The people writing in the guestbooks and on blogs for this movement all seem to be indicating that their participation is voluntary, making the arrangement, superficially speaking anyway, consensual. And hey, if this is what turns you on, more power to you.

What truly disturbs me is the insight provided by the fiction affiliated with the Christian Domestic Discipline store, specifically, the Christian Domestic Discipline Spanking Romance Short Story Collection by Leah Kelley.

Kelley writes in her Author bio that she was inspired by Woodiwiss, Lindsey, and Scott,  and enjoys creating “stories with strong heroes teaching and leading their feminine heroines as set up in the Bible.
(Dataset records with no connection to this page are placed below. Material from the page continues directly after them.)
Calculated properties

Compound  Space group  System  Method  Remark  Highest Γ-point phonon frequency [cm⁻¹]  lab value
bismuth sulphide  -  isolated sheet  r2SCAN  without LO-TO splitting  295  -
GaAl3N4  P-43m  -  PBE  without LO-TO splitting  692  -
wurtzite mercury(II) telluride  P6_3mc  +2.4% biaxial strain parallel to (11-20)  SevenNet-l3i5 (machine-learned potential)  without LO-TO splitting  122  HgTe (zinc blende, F-43m): highest zone-centre phonon = 116 cm⁻¹ (film, 1.5 K, resonant Raman scattering)
Si2C3  I-4m2  -2.4% uniaxial strain along [001]  PBEsol  without LO-TO splitting  1021  -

Calculated properties

Crystal  Case  Theory  Bader charge of O (ground state) [e]  Bader charge of O (with the core hole, counting its charge) [e]
(101) face of alpha-cristobalite SiO2 carrying 4.9 hydroxyls per square nanometre as single silanols  surface O atom (bonded to H and Si, and to Ge of the adsorbate; donating an H bond to O; level with the adsorbate-free surface's top heavy atom) beside intact adsorbed GeCl2, surface concentration Γ = 0.61 nm⁻²  r²SCAN on r²SCAN+rVV10 geometries  -1.51  -1.06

Men were never meant to be the wimps the world and the church have taught them to be. They were meant to lead their families, not be a joke to them…. That’s why I believe he has the right to spank his wife if need be.”

Book CoverSo based on a platform of inspiration that includes old-skool romance, spanking included, also potentially rape of the heroine, Kelley has written several short stories inspired by or operating within the CDD world. I’ll let the review speak for itself:

This book is not your average “spanking” romance; it is not a normal romantic, erotic, or Christian product, though it attempts to be all three. What this book is about is no more or less than men dominating women and beating them into submission, both spiritually and often physically….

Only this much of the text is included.